**Task item:** List every different word ending in "ly" that occurs in the GitHub comment about Oak and Druid contributions, in order of first appearance and naming each word only once.

You are viewing a plain text version of this content. The canonical link for it is here.
Posted to commits@druid.apache.org by GitBox <gi...@apache.org> on 2019/06/28 21:22:46 UTC
[GitHub] [incubator-druid] jon-wei commented on issue #5698: Oak: New Concurrent Key-Value Map

jon-wei commented on issue #5698: Oak: New Concurrent Key-Value Map 
URL: https://github.com/apache/incubator-druid/issues/5698#issuecomment-506881097
 
 
   @sanastas 
   
   Thanks for contributing https://github.com/apache/incubator-druid/pull/7676!
   
   I've been thinking about what the path to potentially merging #7676 would look like.
   
   In Druid, there are currently two categories of code contributions, and for merging consideration, these two categories have different requirements.
     - Core Druid and core extensions
     - Contrib extensions
   
   The requirements for contrib extensions are looser and could roughly be described as "reasonable implementation and potentially useful for some use cases or experimentation". The contrib extensions aren't actively maintained by the Druid committers, and are generally less extensively tested.

**Data provided:**
{"shortest_A": 2.46, "within_3.25_A": {"pairs_per_nm2": 37.4, "mean_A": 2.69}}}, "a_layer_of_the_wire": "It has 3 planes, over which its values are means. The outermost plane is 1.81 Å from the partner's first layer.", "work_of_separation_J_m2": 4.07, "work_of_parting_one_layer_within_the_wire_J_m2": 3.36, "partner": "Every layer of it has distorted, by 0.51 to 0.93 Å.", "doubts": ["Some of these results are doubtful; see the notes after them."], "found_by": "learned potentials' searches over translations and the number of the wire's formula units, with the lowest forms relaxed in r²SCAN. The orientation and termination were chosen, and the interface was kept sharp.", "notes_on_the_results": {"doubts": ["It has an electronic state 0.18 eV a cell below the one in which it was relaxed."]}}, "doubts": ["Some of these results are doubtful; see the notes after them."], "in_the_perfect_crystal": [{"form": "in place of Si", "r²SCAN": {"site_without_the_guest": {"neighbours": "4 Co at a mean 2.30 Å and 6 Si at a mean 2.66 Å", "Voronoi_volume_A3": 13.5}, "guest_to_neighbours_A": {"Co": [2.3, 2.3, 2.3, 2.31], "Si": [2.71, 2.71, 2.72, 2.72, 2.72, 2.72]}, "guest_Voronoi_volume_A3": 14.0, "largest_move_of_the_host_A": 0.06, "guest_Bader_charge_e": -0.2}}], "at_the_interface": [{"form": "in place of Si, 0.9 Å from the plane", "such_places_per_nm2": 3.5, "r²SCAN": {"site_without_the_guest": {"neighbours": "3 Co at a mean 2.27 Å, 4 Ti at a mean 2.69 Å and 3 Si at a mean 2.64 Å", "Voronoi_volume_A3": 13.2}, "guest_to_neighbours_A": {"Co": [2.29, 2.36, 2.36], "Ti": [2.58, 2.63, 2.64, 2.64], "Si": [2.73, 2.84, 2.93]}, "guest_Voronoi_volume_A3": 13.8, "largest_move_of_the_host_A": 0.59, "segregation_energy_eV": -0.71}}, {"form": "in place of Si, 0.9 Å from the plane", "such_places_per_nm2": 3.5, "r²SCAN": {"site_without_the_guest": {"neighbours": "3 Co at a mean 2.27 Å, 4 Ti at a mean 2.67 Å and 3 Si at a mean 2.66 Å", "Voronoi_volume_A3": 12.9}, "guest_off_that_site_A": 0.44, "guest_to_neighbours_A": {"Co": [2.3, 2.38, 2.46], "Ti": [2.5, 2.59, 2.59, 2.64], "Si": [2.76, 3.06, 3.12]}, "guest_Voronoi_volume_A3": 13.8, "largest_move_of_the_host_A": 0.6, "segregation_energy_eV": -0.67}}, {"form": "in place of Si, 0.8 Å from the plane (the tightest site)", "such_places_per_nm2": 1.17, "r²SCAN": {"site_without_the_guest": {"neighbours": "3 Co at a mean 2.28 Å, 4 Ti at a mean 2.64 Å and 3 Si at a mean 2.67 Å", "Voronoi_volume_A3": 12.6}, "guest_to_neighbours_A": {"Co": [2.33, 2.33, 2.33], "Ti": [2.56, 2.59, 2.59, 2.59], "Si": [2.87, 2.87, 2.87]}, "guest_Voronoi_volume_A3": 13.0, "largest_move_of_the_host_A": 0.1, "guest_Bader_charge_e": -0.95, "segregation_energy_eV": -0.13}}, {"form": "in place of Si, 2.4 Å from the plane", "such_places_per_nm2": 3.5, "r²SCAN": {"site_without_the_guest": {"neighbours": "4 Co at a mean 2.30 Å, 6 Si at a mean 2.67 Å and 1 Ti at a mean 2.76 Å", "Voronoi_volume_A3": 12.9}, "guest_to_neighbours_A": {"Co": [2.27, 2.31, 2.32, 2.33], "Si": [2.66, 2.67, 2.7, 2.79, 2.81, 2.91], "Ti": [2.75]}, "guest_Voronoi_volume_A3": 13.6, "largest_move_of_the_host_A": 0.59, "guest_Bader_charge_e": -0.28, "segregation_energy_eV": 0.09}}, {"form": "in place of Si, 2.4 Å from the plane (the roomiest site)", "such_places_per_nm2": 3.5, "r²SCAN": {"site_without_the_guest": {"neighbours": "4 Co at a mean 2.34 Å and 6 Si at a mean 2.60 Å", "Voronoi_volume_A3": 13.2}, "guest_to_neighbours_A": {"Co": [2.28, 2.32, 2.36, 2.42], "Si": [2.6, 2.63, 2.65, 2.7, 2.71, 2.78]}, "guest_Voronoi_volume_A3": 13.9, "largest_move_of_the_host_A": 0.6, "guest_Bader_charge_e": -0.23, "segregation_energy_eV": 0.1}}, {"form": "in place of Si, 2.4 Å from the plane", "such_places_per_nm2": 1.17, "r²SCAN": {"site_without_the_guest": {"neighbours": "4 Co at a mean 2.31 Å, 6 Si at a mean 2.66 Å and 1 Ti at a mean 2.87 Å", "Voronoi_volume_A3": 13.0}, "guest_to_neighbours_A": {"Co": [2.27, 2.32, 2.32, 2.32], "Si": [2.67, 2.67, 2.67, 2.82, 2.82, 2.82], "Ti": [2.9]}, "guest_Voronoi_volume_A3": 13.7, "largest_move_of_the_host_A": 0.13, "segregation_energy_eV": 0.17}}], "lowest_form": {"segregation_energy_eV": {"r²SCAN": -0.71, "PBEsol": -0.71, "RPBE": -0.61}, "agreement": "The methods agree on the sign. In r²SCAN, PBEsol and RPBE the interface binds the guest. They span 0.10 eV, or 14% of the largest."}, "cohesion": {"method": "The cell is parted between its two materials by 13 Å of vacuum, with a dipole correction, and relaxed. The change in the work of separation is the guest's energy on the faces less that in its lowest form at the interface (Rice and Wang's measure), so a positive one strengthens it and a negative one embrittles it. This is ideal brittle parting, with no plasticity, and it matters only as far as the guest gathers there. r²SCAN relaxed 2 of the potential's forms on the faces. The two materials stay joined at the cell's second interface.", "lab_check": "This sort missed its lab check, of the sign of a guest's effect on adhesion. With the guest in the lowest form that counted on either face, r²SCAN (in some cases r²SCAN+rVV10) had the right sign in 12 of 13 cases where it lowers a measured adhesion, and in 6 of 11 where it raises one (3 of 11 before we found values on oxides' faces unsound, and stopped counting them). With the guest kept on the wire's face those were 9 of 13 and 9 of 11. Most of the measurements are loose, and a bare face can be far more reactive than a real one.", "doubts": ["Some of these results are doubtful; see the notes after them."], "with_the_guest_on_the_face_of_the_wire": {"form": "in place of Si, 0.2 Å beyond the outermost plane of the face of CoSi2", "r²SCAN": {"site_without_the_guest": {"neighbours": "3 Co at a mean 2.27 Å and 3 Si at a mean 2.59 Å"}, "guest_to_neighbours_A": {"Co": [2.33, 2.33, 2.33], "Si": [2.75, 2.75, 2.75]}, "largest_move_of_the_host_A": 0.03, "guest_Bader_charge_e": -0.15, "change_in_work_function_eV": -0.06, "segregation_energy_eV": -1.47}, "change_in_work_of_separation_eV_per_guest": {"r²SCAN": -0.76, "PBEsol": -0.66, "RPBE": -0.79}, "at_this_coverage": {"r²SCAN": {"J_m2": -0.14, "percent_of_the_clean_work": -3.5}}, "agreement": "The methods agree on the sign. In r²SCAN, PBEsol and RPBE it lowers the work of this parting, which isn't the easiest. They span 0.13 eV, or 16% of the largest."}, "with_the_guest_on_the_face_of_the_other_material": {"form": "1.4 Å beyond the outermost plane of the face of Ti, with one Si site left empty on the other face", "r²SCAN": {"site_without_the_guest": {"neighbours": "3 Co at a mean 2.27 Å and 3 Si at a mean 2.59 Å"}, "guest_to_neighbours_A": {"Ti": [2.61, 2.65, 2.65, 2.73, 2.83, 2.91]}, "largest_move_of_the_host_A": 1.79, "guest_Bader_charge_e": -1.54, "change_in_work_function_eV": 0.03, "segregation_energy_eV": -1.78}, "change_in_work_of_separation_eV_per_guest": {"r²SCAN": -1.06, "PBEsol": -0.86, "RPBE": -1.15}, "at_this_coverage": {"r²SCAN": {"J_m2": -0.2, "percent_of_the_clean_work": -4.9}}, "agreement": "The methods agree on the sign. In r²SCAN, PBEsol and RPBE it lowers the work of separation of the interface. They span 0.29 eV, or 25% of the largest."}, "notes_on_the_results": {"doubts": ["In r²SCAN, PBEsol and RPBE, on the faces, the cell without the guest is magnetic, and the guest can change its moments.", "The clean CoSi2 parts more easily within itself, so this isn't where the joint would break, and its own atoms may also gain by staying on the other face."]}}, "structure": {"about": "The lowest form at the interface, relaxed in r²SCAN, in Å, from the guest outwards. The interface is normal to z.", "cell": [[9.396, 3.255, 0.0], [-7.517, 6.51, 0.0], [0.0, 0.0, 24.549]], "atoms": "As 0.00 0.00 0.00; Co 1.80 0.97 -1.05; Co -0.12 -2.20 -0.84; Co -2.04 0.91 -0.75; Ti -2.12 -1.04 1.05; Ti 0.34 -1.84 1.85; Ti 1.77 0.97 1.70; Ti -1.12 1.36 1.97; Si -0.12 2.10 -1.74; Si 1.87 -1.22 -1.76; Si -2.03 -1.21 -1.73; Si -1.82 3.03 -0.11; Si 1.81 3.05 -0.24; Si 3.60 -0.10 -0.23; Si 1.84 -3.13 -0.18; Si -1.98 0.97 -3.14; Ti 2.94 -1.62 1.86; Si 1.79 0.99 -3.30; Si -1.97 -3.35 -0.13; Si -0.09 -2.24 -3.19; Ti 0.19 3.58 1.76; Si -4.07 -0.15 -0.15; Ti -1.47 -0.44 3.87; Ti 1.22 -0.66 4.02; Co -0.04 4.26 -0.84; Co -0.11 2.07 -3.98; Co 3.79 -2.31 -0.78; Co 1.81 -1.21 -3.99; Ti -1.75 -3.29 2.62; Ti 0.13 -4.46 0.93; Si 3.67 2.10 -1.73; Ti -3.90 2.08 1.20; Co -3.87 -2.31 -0.84; Co -1.97 -1.17 -3.98; Ti 0.68 2.09 4.06; Si -3.83 2.06 -1.68; Si -0.10 -4.38 -1.73; Si -0.08 -0.10 -4.76; Ti 4.82 1.13 1.75; Si -0.08 4.25 -3.19; Ti 3.25 1.31 4.00; Si 3.71 -2.28 -3.16; Ti -2.64 2.96 3.66; Ti -3.96 0.55 3.70; Si -3.86 -2.27 -3.19; Ti 2.10 -3.56 3.63; Ti -0.81 -2.85 4.90; Ti 5.51 -1.32 1.13; Co 3.68 2.10 -3.98; Co -3.84 2.07 -3.94; Co -5.76 1.10 -0.81; Co -0.09 -4.42 -3.97; Ti -3.47 -2.15 4.33; Si 5.58 -1.19 -1.70; Si 1.78 3.17 -4.75; Si 3.68 -0.09 -4.75; Si -1.98 3.16 -4.74; Ti 4.52 -0.98 3.91; Si 1.80 -3.37 -4.74; Si -3.84 -0.08 -4.74; Si -1.97 -3.34 -4.75; Ti -1.21 1.57 5.88; Ti -6.00 0.02 1.91; Si -0.09 2.07 -6.28; Si -5.73 1.01 -3.17; Si 1.79 -1.18 -6.29; Si -1.96 -1.18 -6.28; Ti 1.84 0.96 6.35; Ti -0.08 -1.00 6.61; Ti 2.77 -1.72 5.94; Co 5.56 -1.18 -3.97; Co -0.08 -0.09 -7.05; Ti -3.01 -0.58 6.40; Ti 0.90 -3.73 6.46; Si 3.67 2.08 -6.29; Ti -3.90 2.15 6.12; Si -3.85 2.08 -6.26; Ti 0.87 3.74 6.61; Si -0.09 -4.44 -6.27; Co 1.78 3.16 -7.05; Co 3.67 -0.09 -7.05; Co -1.98 3.17 -7.03; Co 1.79 -3.36 -7.04; Co -3.84 -0.09 -7.04; Co -1.97 -3.35 -7.04; Si 1.79 1.00 -7.84; Si -1.97 1.00 -7.81; Ti 4.59 0.50 6.67; Si -0.09 -2.27 -7.80; Ti -5.77 -0.02 5.92; Ti -1.99 -3.36 7.44; Ti -7.37 1.19 3.87; Si 5.55 -1.17 -6.28; Ti 7.01 -1.95 4.32; Ti 0.37 1.61 8.60; Ti 1.96 -0.54 8.60; Ti 5.60 -2.35 6.47; Si -0.10 4.25 -7.80; Si 3.66 -2.26 -7.81; Si -3.85 -2.25 -7.80; Ti -1.80 -0.41 8.79; Ti -2.24 2.20 8.45; Ti 3.02 1.92 8.60; Si -0.09 -0.09 -9.35; Ti 2.75 -3.09 8.45; Ti -4.56 0.62 8.45; Ti -0.10 -2.35 9.40; Si -5.73 0.99 -7.81; Si 1.79 3.16 -9.35; Si 3.66 -0.09 -9.35; Si -1.98 3.16 -9.33; Si 1.80 -3.36 -9.33; Si -3.85 -0.08 -9.33; Si -1.97 -3.35 -9.34; Ti 4.79 -1.40 8.79; Ti -0.17 4.30 9.40; Co -0.07 -2.27 -10.10; Co -1.97 1.00 -10.11; Ti -3.78 -2.22 9.40; Co 1.79 1.00 -10.18; Si -0.02 -0.05 10.68; Co -0.11 4.24 -10.10; Co 3.66 -2.26 -10.11; Co -3.85 -2.24 -10.10; Si -1.95 -1.17 -10.86; Si -0.11 2.08 -10.91; Si 1.79 -1.19 -10.91; Si 1.77 3.08 10.68; Si 3.59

**Response box:** The words are "potentially", "currently", "roughly", "actively", "generally" and "extensively".